Answer these three short questions from the text on the top-quark EDM.
1. For which observables are the analytic expressions for the expectation values not presented?
2. What happens to the contribution from the $Z$-boson exchange diagram as the c.m. energy $\sqrt{s}$ increases?
3. What is expected to play a crucial role in discriminating $c_\gamma$ and $c_{_Z}$?

**Text block:**

==================================================

We do not present the analytic expressions for the expectation
values of the $CP$-odd tensor observables although they are
straightforward to obtain.

\subsection{Observable consequences of the top-quark EDM}

\pr
For the sake of numerical analysis we insert the values of the SM vector 
and axial-vector couplings  and then we obtain
%
\begin{eqnarray}
&&v_{_L}=0.67+0.15\delta_Z,\qquad
  v_{_R}=0.67-0.13\delta_Z,\nonumber\\
&&a_{_L}=-0.38\delta_Z,\qquad
  \hskip 0.8cm a_{_R}=0.32\delta_Z,\nonumber\\
&&c_{_L}=c_\gamma+0.64\delta_Z c_{_Z},\qquad
  c_{_R}=c_\gamma-0.55\delta_Z c_{_Z},
\label{eq:coupling_num}
\end{eqnarray}
%
where $\delta_Z=(1-m^2_Z/s)^{-1}$. 
The contribution from the $Z$-boson exchange diagram decreases
as the c.m. energy $\sqrt{s}$ increases. 
For $m_t=175$ GeV and $m_Z=91.2$ GeV, $1\leq \delta_Z\leq 1.073$.
Note that the $c_{_Z}$ contribution to $c_{_L}$ and $c_{_R}$ is similar in size 
but different in sign. 
Naturally, the electron polarization is expected to play
a crucial role in discriminating $c_\gamma$ and $c_{_Z}$, as pointed 
out earlier by Cuypers and Rindani\cite{CR}.

==================================================

**Record extracts:**
First-principles data

Al(N(CH3)2)3I surface species on the Al-terminated (110) facet of γ-phase TiAl by RPBE//rev-vdW-DF2 (remark: the same calculation in rev-vdW-DF2 missed its lab check) => formation energy (against Al(s), CH4(g), NH3(g), HI(g) and H2(g)) 4.60 eV
CH2C(O)O adsorbed on the Mo(110) surface by RPBE//rev-vdW-DF2 (remark: the same calculation in rev-vdW-DF2 missed its lab check) => formation energy (against CH4(g), H2O(g) and H2(g)) 2.09 eV
interstitial Cl in amorphous InGaZnO4 of low density (4.75 g/cm³), at a site where it rests at charge -1 as a chloride ion, with Cl bonded to Zn at 2.25 Å, Zn at 2.67 Å, Fermi level at the conduction band minimum, against ½Cl2 by HISS (remark: a learned potential made the glass; not checked against measurements; one site in one model) => formation energy (charge -1) -2.72 eV
CH3C(CH3)NCCH3 adsorbed on Al-terminated θ-CuAl2(001) by rev-vdW-DF2 (remark: this method missed its lab check) => formation energy (against CH4(g), NH3(g) and H2(g)) 3.74 eV
S on O's site near the interface of amorphous Al2O3 on monolayer MoS2, 1.0 Å into the amorphous Al2O3 from interface 1, at a site bonded to 3 Al, Fermi level at the VBM of monolayer MoS2, against orthorhombic S8 and O2 molecules by HISS (remark: one site in one model; includes a wider rearrangement of the stack; not converged with the cell's size; not checked against measurements) => formation energy (charge +2) 1.69 eV, formation energy (charge +1) 2.65 eV
SiHF2 adsorbed on the Ir(111) surface by optB88-vdW//rev-vdW-DF2 (remark: the same calculation in rev-vdW-DF2 missed its lab check) => formation energy (against HF(g), SiH4(g) and H2(g)) -3.87 eV
CH3C(CH)C(CH2)(CH3)O adsorbed on Ru(0001) by optB88-vdW//rev-vdW-DF2 (remark: the same calculation in rev-vdW-DF2 missed its lab check) => formation energy (against CH4(g), H2O(g) and H2(g)) 4.38 eV
Co(CO)3 adsorbed on Si-terminated CoSi2(111) precovered with 16.1 Si per nm², 1.12 nm² cell by RPBE//rev-vdW-DF2 (remark: the same calculation in rev-vdW-DF2 missed its lab check on clean surfaces) => formation energy (against Co(s), CH4(g), H2O(g) and H2(g)) 6.01 eV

==================================================

**Written solution:**
1. The $CP$-odd tensor observables.
2. It decreases.
3. The electron polarization.